Brief. In the thread about starting a SWAG container with docker stack deploy, which validation method does the reply suggest as an alternative?

Excerpt to read.
I need to use docker stack deploy ... to start a SWAG container in a production environment. It fails due to the certbot timing out while waiting to validate. The docker-compose.yml file I’m using works if I use docker-compose up. And, docker stack deploy works if the config already has certs in it. So, it seems like there’s some issue with the SWAG image’s certbot trying to run in the Docker Stack environment.
Unfortunately I don’t use docker swarm so I can’t provide any insight to that but is there any reason you can’t use the DNS validation that is suggested?.
Yes, various reasons, but primarily there are several top-level domains involved and most of their organizations are not (yet) supporting certbot DNS automation.

Material supplied.
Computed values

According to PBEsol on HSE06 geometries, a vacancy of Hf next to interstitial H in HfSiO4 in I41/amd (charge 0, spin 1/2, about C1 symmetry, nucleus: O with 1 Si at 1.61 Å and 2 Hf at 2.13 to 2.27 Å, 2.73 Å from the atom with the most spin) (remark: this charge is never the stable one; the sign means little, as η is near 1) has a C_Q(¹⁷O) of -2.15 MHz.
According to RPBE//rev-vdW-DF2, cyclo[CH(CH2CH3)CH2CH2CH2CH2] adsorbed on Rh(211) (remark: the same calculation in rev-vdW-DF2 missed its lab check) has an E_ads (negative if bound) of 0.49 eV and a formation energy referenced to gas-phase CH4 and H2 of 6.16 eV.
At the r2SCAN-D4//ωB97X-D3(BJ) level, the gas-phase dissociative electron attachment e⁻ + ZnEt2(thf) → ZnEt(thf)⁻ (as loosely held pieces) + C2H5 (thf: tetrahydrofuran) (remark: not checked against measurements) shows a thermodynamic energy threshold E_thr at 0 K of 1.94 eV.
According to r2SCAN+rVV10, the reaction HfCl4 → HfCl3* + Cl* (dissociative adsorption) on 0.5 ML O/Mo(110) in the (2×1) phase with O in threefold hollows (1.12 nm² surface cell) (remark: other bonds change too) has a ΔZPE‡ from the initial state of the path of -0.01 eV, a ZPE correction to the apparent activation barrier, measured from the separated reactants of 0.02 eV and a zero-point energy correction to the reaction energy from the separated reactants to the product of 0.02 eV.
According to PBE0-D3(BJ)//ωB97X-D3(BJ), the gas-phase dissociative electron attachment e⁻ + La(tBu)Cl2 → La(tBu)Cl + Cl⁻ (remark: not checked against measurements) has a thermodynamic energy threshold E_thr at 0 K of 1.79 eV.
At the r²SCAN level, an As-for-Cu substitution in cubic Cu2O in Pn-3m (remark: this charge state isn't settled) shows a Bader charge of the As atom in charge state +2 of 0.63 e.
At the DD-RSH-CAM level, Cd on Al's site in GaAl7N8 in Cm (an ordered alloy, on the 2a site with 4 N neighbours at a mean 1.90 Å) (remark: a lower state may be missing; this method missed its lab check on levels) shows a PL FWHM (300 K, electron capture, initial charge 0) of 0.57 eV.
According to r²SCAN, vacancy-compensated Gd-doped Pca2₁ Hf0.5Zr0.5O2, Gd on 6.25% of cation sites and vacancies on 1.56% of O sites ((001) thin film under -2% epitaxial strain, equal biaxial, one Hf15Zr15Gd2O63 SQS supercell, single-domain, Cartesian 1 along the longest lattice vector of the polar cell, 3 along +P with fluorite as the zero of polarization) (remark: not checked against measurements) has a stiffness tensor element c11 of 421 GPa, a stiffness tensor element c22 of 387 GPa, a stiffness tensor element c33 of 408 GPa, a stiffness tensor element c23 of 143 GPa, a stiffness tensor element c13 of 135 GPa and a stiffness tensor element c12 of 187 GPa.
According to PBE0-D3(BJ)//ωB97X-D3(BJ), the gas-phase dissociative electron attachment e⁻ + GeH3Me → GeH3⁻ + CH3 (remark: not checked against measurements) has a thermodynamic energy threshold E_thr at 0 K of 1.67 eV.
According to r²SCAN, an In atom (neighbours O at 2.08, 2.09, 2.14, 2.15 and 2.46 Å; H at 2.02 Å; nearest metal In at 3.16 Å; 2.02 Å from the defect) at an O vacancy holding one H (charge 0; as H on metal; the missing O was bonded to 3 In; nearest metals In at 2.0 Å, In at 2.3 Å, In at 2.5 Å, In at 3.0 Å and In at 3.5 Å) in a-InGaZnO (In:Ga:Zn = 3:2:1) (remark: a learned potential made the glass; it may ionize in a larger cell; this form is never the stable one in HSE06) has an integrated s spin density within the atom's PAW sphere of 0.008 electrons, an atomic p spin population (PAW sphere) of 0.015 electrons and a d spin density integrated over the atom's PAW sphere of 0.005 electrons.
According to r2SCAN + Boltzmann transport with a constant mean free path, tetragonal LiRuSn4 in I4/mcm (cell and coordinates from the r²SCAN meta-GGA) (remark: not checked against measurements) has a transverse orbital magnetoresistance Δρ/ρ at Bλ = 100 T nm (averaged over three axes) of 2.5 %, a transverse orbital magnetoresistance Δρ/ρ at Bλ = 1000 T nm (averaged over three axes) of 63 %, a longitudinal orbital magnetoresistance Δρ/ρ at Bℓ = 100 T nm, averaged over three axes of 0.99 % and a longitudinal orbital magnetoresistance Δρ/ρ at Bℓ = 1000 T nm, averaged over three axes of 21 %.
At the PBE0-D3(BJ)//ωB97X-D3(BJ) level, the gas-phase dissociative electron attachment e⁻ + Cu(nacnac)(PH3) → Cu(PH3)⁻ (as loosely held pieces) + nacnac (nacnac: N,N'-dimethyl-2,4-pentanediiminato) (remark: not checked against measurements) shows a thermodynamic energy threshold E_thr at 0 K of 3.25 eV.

--

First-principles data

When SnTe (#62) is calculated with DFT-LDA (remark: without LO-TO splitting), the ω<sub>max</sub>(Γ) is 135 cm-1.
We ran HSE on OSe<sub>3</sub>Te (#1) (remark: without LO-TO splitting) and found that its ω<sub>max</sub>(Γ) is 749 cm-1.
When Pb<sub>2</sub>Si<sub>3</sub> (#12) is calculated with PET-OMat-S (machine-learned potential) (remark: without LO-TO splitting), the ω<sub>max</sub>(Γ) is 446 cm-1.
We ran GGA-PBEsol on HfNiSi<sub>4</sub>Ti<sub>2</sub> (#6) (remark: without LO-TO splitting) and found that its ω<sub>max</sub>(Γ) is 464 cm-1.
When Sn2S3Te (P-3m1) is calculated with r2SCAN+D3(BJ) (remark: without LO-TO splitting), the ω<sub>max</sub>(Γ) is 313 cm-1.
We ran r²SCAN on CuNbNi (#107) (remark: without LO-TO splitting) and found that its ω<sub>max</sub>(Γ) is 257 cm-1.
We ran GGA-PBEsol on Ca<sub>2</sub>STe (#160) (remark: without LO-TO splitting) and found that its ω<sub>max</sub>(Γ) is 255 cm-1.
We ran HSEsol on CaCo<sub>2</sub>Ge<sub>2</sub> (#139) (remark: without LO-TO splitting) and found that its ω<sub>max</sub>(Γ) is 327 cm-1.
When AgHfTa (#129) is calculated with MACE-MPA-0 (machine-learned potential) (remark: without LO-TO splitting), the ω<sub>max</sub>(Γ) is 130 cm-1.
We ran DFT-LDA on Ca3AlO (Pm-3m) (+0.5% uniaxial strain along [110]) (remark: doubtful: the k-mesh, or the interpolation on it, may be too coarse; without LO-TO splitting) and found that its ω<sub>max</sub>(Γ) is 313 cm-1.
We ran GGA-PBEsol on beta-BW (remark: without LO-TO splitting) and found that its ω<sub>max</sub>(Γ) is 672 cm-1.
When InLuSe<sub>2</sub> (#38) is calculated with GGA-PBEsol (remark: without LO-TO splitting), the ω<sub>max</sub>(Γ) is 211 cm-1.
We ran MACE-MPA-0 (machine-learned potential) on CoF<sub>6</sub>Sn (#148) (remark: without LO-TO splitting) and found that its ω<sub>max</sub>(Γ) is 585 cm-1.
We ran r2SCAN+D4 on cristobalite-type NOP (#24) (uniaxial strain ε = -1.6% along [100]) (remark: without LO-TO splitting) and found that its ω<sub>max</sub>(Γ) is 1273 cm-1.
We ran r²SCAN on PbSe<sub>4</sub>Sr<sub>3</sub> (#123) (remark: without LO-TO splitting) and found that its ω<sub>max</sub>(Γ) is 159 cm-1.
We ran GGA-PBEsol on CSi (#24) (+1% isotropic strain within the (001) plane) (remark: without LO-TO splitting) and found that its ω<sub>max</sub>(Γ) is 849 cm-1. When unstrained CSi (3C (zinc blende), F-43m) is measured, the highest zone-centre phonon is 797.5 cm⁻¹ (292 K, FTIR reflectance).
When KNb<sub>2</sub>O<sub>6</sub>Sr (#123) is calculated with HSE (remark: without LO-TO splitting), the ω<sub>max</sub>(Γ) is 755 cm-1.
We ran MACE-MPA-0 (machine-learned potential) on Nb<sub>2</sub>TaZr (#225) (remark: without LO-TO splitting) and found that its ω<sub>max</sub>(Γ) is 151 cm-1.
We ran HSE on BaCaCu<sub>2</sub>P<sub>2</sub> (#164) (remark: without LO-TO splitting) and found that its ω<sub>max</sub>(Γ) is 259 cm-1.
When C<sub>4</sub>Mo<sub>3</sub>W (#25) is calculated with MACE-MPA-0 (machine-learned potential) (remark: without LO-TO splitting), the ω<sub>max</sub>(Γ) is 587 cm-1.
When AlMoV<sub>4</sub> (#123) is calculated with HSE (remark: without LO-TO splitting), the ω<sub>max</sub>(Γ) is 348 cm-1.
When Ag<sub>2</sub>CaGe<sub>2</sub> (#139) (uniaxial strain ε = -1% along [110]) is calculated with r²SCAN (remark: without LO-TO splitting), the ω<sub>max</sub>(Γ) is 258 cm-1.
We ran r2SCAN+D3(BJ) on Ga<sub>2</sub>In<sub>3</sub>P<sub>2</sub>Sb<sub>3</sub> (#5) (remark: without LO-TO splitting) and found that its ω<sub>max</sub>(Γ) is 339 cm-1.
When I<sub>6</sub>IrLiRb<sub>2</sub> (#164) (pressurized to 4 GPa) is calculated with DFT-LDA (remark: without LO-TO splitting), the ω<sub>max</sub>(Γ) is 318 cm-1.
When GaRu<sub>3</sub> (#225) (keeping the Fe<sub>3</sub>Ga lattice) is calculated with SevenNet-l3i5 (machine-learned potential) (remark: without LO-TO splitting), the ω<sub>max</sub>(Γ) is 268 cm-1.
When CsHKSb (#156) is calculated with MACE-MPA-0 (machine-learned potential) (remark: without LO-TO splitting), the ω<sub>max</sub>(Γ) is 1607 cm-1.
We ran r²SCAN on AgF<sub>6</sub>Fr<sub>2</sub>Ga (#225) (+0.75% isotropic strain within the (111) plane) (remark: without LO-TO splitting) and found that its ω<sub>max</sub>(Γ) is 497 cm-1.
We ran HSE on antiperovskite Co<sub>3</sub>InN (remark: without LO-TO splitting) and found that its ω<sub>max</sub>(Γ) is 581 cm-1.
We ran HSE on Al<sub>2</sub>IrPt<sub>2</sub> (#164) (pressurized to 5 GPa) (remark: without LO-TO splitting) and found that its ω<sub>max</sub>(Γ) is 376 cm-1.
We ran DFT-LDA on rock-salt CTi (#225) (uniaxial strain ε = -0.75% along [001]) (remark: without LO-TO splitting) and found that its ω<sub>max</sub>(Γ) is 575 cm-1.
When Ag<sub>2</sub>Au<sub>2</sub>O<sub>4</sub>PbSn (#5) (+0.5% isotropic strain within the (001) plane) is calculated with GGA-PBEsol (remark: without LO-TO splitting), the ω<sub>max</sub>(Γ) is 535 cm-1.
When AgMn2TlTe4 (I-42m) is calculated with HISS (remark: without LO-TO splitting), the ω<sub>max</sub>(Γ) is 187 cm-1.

==

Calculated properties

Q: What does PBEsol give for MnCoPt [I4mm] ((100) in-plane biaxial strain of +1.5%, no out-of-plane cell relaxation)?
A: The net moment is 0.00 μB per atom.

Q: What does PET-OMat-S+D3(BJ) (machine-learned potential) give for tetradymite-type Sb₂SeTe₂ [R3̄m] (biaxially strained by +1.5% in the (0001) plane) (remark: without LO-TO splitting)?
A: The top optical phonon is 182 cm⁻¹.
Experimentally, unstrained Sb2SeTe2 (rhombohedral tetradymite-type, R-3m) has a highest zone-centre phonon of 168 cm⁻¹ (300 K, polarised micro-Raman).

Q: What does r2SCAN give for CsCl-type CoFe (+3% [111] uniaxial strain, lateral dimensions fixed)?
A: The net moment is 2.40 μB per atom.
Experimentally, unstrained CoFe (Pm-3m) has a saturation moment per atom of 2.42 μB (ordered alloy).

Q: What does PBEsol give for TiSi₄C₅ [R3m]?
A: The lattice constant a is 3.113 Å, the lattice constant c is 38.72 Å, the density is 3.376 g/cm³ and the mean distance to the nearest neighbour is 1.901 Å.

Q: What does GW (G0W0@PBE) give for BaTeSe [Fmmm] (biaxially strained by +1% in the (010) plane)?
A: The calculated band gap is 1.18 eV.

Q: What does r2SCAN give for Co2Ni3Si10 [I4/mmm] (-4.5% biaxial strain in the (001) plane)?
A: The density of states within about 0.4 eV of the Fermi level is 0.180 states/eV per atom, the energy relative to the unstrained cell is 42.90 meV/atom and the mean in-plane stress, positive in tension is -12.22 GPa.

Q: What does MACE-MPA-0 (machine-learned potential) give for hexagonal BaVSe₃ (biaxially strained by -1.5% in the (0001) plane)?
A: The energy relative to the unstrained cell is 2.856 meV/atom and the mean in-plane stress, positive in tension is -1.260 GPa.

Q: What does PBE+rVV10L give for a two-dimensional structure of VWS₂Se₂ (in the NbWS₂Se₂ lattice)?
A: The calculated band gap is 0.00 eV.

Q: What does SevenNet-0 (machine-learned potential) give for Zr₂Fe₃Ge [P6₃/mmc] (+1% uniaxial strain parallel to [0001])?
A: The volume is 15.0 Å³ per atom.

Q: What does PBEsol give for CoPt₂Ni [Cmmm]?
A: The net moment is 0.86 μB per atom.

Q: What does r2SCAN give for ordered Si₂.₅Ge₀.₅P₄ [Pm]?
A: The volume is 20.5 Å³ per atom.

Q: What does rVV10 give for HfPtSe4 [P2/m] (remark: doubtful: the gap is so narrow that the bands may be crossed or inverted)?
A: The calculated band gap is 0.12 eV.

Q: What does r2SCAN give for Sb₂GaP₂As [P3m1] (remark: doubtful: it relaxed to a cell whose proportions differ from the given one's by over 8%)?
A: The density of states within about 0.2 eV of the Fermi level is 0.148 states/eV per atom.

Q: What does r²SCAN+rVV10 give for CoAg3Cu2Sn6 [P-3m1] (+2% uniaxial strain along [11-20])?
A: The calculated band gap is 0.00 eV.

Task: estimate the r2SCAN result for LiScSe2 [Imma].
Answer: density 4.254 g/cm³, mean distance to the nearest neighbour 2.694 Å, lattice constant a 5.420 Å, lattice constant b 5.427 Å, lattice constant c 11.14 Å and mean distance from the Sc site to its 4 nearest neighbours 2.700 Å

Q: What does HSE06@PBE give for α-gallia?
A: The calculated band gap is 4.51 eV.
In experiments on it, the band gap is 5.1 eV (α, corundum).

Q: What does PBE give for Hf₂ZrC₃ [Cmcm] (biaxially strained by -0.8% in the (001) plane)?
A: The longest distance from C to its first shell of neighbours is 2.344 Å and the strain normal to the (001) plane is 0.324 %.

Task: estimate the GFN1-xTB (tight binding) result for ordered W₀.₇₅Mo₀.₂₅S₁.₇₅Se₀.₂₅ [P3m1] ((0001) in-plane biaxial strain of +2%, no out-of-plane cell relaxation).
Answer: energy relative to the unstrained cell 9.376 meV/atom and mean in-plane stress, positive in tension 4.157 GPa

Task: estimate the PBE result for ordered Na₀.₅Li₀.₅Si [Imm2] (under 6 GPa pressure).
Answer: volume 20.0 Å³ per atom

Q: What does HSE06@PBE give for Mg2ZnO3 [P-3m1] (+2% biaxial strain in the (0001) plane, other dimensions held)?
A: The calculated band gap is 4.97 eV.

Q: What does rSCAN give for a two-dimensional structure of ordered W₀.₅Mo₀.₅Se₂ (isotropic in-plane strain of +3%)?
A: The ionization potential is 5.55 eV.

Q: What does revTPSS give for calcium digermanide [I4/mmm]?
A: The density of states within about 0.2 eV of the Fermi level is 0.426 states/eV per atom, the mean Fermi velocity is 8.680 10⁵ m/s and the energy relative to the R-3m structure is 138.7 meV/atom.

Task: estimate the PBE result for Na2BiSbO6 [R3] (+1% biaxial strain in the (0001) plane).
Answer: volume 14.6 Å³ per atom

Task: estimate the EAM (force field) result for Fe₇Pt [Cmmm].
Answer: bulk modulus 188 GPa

Answer box. DNS validation.